◆ EXERCISE BRIEF: Please set down only the lines between the line containing "ScAlN₂ in No." and the end of the records, inclusive, exactly as they stand.

◆ INFORMATION:
=======
Computed values

SnTiO₃ in No. 166, fixed ZnTiO₃ cell by HISS (remark: doubtful: a control may not isolate what it is meant to, or may not be quite as described) => theoretical smallest direct gap 1.625 eV
CsScS2O8 in P-3m1 by RS-DDH => theoretical smallest direct gap 8.443 eV
AuRhF4 in Cmmm, on the lattice of AgRhF4 by HSE06+D3(BJ) => theoretical smallest direct gap 1.745 eV
2H-silicon carbide in No. 186, -4.5% axial strain in the [0001] direction by DD-RSH-CAM => theoretical smallest direct gap 4.948 eV; vs experiment: unstrained SiC (3C, F-43m): smallest direct gap 6.0 eV (298 K)
Y2O2BrI in P4mm, +2.25% shear strain between [110] and [001] by HLE17 => theoretical smallest direct gap 4.663 eV
Cu₂MgSiS₃Te in No. 8 by HISS => theoretical smallest direct gap 2.760 eV
Al₂WO₆ in No. 162 by DD-r²SCANH => theoretical smallest direct gap 4.940 eV
KIrS₂ in No. 160, [0001] axis strained by +3%, remaining dimensions unchanged by r²SCAN => theoretical smallest direct gap 1.577 eV
Mg₂SSe in No. 166, +1% (0001) biaxial strain, out-of-plane dimension fixed by TASK => theoretical smallest direct gap 5.095 eV
Sc₄GeO₈ in No. 12 by DD-r²SCANH => theoretical smallest direct gap 6.492 eV
ScAlN₂ in No. 115 by evGW0@r²SCAN => theoretical smallest direct gap 4.555 eV
In₆PSb₅ in No. 21, at 1.5 GPa by r²SCANh => theoretical smallest direct gap 0.690 eV
berndtite (tin(IV) sulfide) in No. 164, applied [1-100]–[0001] shear of +1.5% by TASK => theoretical smallest direct gap 2.695 eV; vs experiment: unstrained SnS2 (P-3m1): smallest direct gap 2.88 eV (optical measurement)
Ba₂PCl in No. 166 by HSE06@PBE => theoretical smallest direct gap 1.822 eV
BaGe2F6 in Immm by HSE06 => theoretical smallest direct gap 4.893 eV
B₄NPAs₂ in No. 6 by LDA => theoretical smallest direct gap 0.250 eV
=======
◆ SOLUTION TO THIS PROBLEM:
ScAlN₂ in No. 115 by evGW0@r²SCAN => theoretical smallest direct gap 4.555 eV
In₆PSb₅ in No. 21, at 1.5 GPa by r²SCANh => theoretical smallest direct gap 0.690 eV
berndtite (tin(IV) sulfide) in No. 164, applied [1-100]–[0001] shear of +1.5% by TASK => theoretical smallest direct gap 2.695 eV; vs experiment: unstrained SnS2 (P-3m1): smallest direct gap 2.88 eV (optical measurement)
Ba₂PCl in No. 166 by HSE06@PBE => theoretical smallest direct gap 1.822 eV
BaGe2F6 in Immm by HSE06 => theoretical smallest direct gap 4.893 eV
B₄NPAs₂ in No. 6 by LDA => theoretical smallest direct gap 0.250 eV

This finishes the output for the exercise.